- **What the exercise asks**
Starting at the top of the records, output every line through the one that contains "We ran r2SCAN+rVV10", keeping each exactly as it appears.

Saved entries:

┌──

Calculated properties

WNbTa2C2 in P3m1, No. 156, neutral tantalum-site vacancy (site 1 of 2), 24-atom supercell, elemental reference states by HSE06 (remark: doubtful: it includes the strain energy of another functional's geometry) => ΔEf 5.68 eV
SnSSe in P63mc, No. 186, atomically thin sheet, 2 layers thick by r²SCAN+D3(BJ) => computed band gap Eg 1.05 eV; vs expt.: SnSSe (alloy, P-3m1): band gap = 1.59 eV (nanostructure, diffuse reflectance)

Simulation summary

When the (001) surface of Ca2Pd2Sb (C2/c) (ending in half a plane of Sb over Ca) is calculated with DFT (r2SCAN), the specific surface energy is 1.0 J m⁻².
We ran r2SCAN+rVV10 on Nb$_{3}$TeI$_{3}$Cl$_{4}$ (P3m1, #156) and found that its E_above_hull is 47 meV/atom, its atomisation energy per atom is 4.07 eV/atom, its crystal density is 5.02 g/cm3 and its heat of formation with spin-orbit effects included is -1.120 eV/atom.
We ran DFT (r2SCAN) on the (110) surface of La2CuO4 (Cmce) (ending in half a plane of Cu over La) and found that its out-of-plane displacement of outer copper atoms (positive away from the slab centre) is -0.47 Å.
We ran r2SCAN with HSE06 band edges on the Si vacancy in gamma-Y$_{2}$Si$_{2}$O$_{7}$ (P2$_{1}$/c, #14) (under the most favorable growth conditions for the defect) and found that its formation energy in the +1 charge state with the Fermi level at the valence band maximum is 4.49 eV, its formation energy in the 0 charge state with the Fermi level at the valence band maximum is 6.68 eV, its formation energy in the -1 charge state with the Fermi level at the valence band maximum is 9.26 eV, its formation energy in the -2 charge state with the Fermi level at the valence band maximum is 11.72 eV, its formation energy in the -3 charge state with the Fermi level at the valence band maximum is 15.05 eV and its formation energy in the -4 charge state with the Fermi level at the valence band maximum is 18.95 eV.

## LiGaAs₂O₇ (C2), neutral oxygen vacancy (V(O)) (site 1 of 4), 33-site supercell, all Δμ = 0 relative to the elemental phases
HSE results
remark: doubtful: it includes the strain energy of another functional's geometry
defect formation enthalpy ΔH_f: 2.78 eV

## FeIr₂Rh (Pmm2), neutral rhodium vacancy (V(Rh)), 32-site supercell, all Δμ = 0 relative to the elemental phases
PET-OMat-S (machine-learned potential) results
remark: not the ground state
defect formation enthalpy ΔH_f: 2.13 eV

Calculations on GeTe (Pnma, #62) with PBE yield an E_form of -0.1 eV per atom. Experiment gives GeTe (R3m) a formation enthalpy of -33.4 kJ/mol (298 K).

r²SCAN predicts that an O atom (bonded to 1 In and 3 Ga; to 1 In and 2 Ga without the defect; 2.87 Å from the defect) at an O vacancy (charge +2; the missing O was bonded to 2 In and 2 Ga; nearest metals Ga at 2.0 Å, Ga at 2.3 Å, In at 2.5 Å, In at 2.5 Å and Ga at 3.0 Å) in a-InGaZnO₄ cooled at a rate of 3 × 10¹² K/s (remark: such values missed their lab check; a learned potential made the glass) has a ¹⁷O C_Q of -3.05 MHz and an EFG tensor asymmetry of 0.74.

r²SCAN gives an O atom (bonded to 2 In and 1 Zn; 2.56 Å from the defect) at an O vacancy (charge +2; the missing O was bonded to 3 In; nearest metals In at 2.1 Å, In at 2.2 Å, In at 2.6 Å, In at 2.7 Å and Zn at 3.6 Å) in amorphous multicomponent oxide with In, Ga and Zn cations in a mole ratio of 3:1:2 (remark: such values missed their lab check; a learned potential made the glass) a ¹⁷O C_Q of 5.06 MHz and an EFG tensor asymmetry of 0.42.

r²SCAN gives an O atom (bonded to 2 In and 2 Zn; 2.44 Å from the defect) at an O vacancy holding two H (charge 0; as two H on metals; the missing O was bonded to 1 In, 1 Ga and 2 Zn; nearest metals In at 1.9 Å, Ga at 2.0 Å, Zn at 2.1 Å, Zn at 2.2 Å and Zn at 3.6 Å) in amorphous In-Ga-Zn oxide (In:Ga:Zn = 2:1:1) (remark: such values missed their lab check; a learned potential made the glass) a ¹⁷O C_Q of -1.69 MHz and an EFG tensor asymmetry of 0.88.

First-principles data

tetragonal Zn2NiFe [P4/mmm] by PBEsol+SOC => total magnetic moment per atom 0.56 μ_B/atom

└──

- **Solution**
Calculated properties

WNbTa2C2 in P3m1, No. 156, neutral tantalum-site vacancy (site 1 of 2), 24-atom supercell, elemental reference states by HSE06 (remark: doubtful: it includes the strain energy of another functional's geometry) => ΔEf 5.68 eV
SnSSe in P63mc, No. 186, atomically thin sheet, 2 layers thick by r²SCAN+D3(BJ) => computed band gap Eg 1.05 eV; vs expt.: SnSSe (alloy, P-3m1): band gap = 1.59 eV (nanostructure, diffuse reflectance)

Simulation summary

When the (001) surface of Ca2Pd2Sb (C2/c) (ending in half a plane of Sb over Ca) is calculated with DFT (r2SCAN), the specific surface energy is 1.0 J m⁻².
We ran r2SCAN+rVV10 on Nb$_{3}$TeI$_{3}$Cl$_{4}$ (P3m1, #156) and found that its E_above_hull is 47 meV/atom, its atomisation energy per atom is 4.07 eV/atom, its crystal density is 5.02 g/cm3 and its heat of formation with spin-orbit effects included is -1.120 eV/atom.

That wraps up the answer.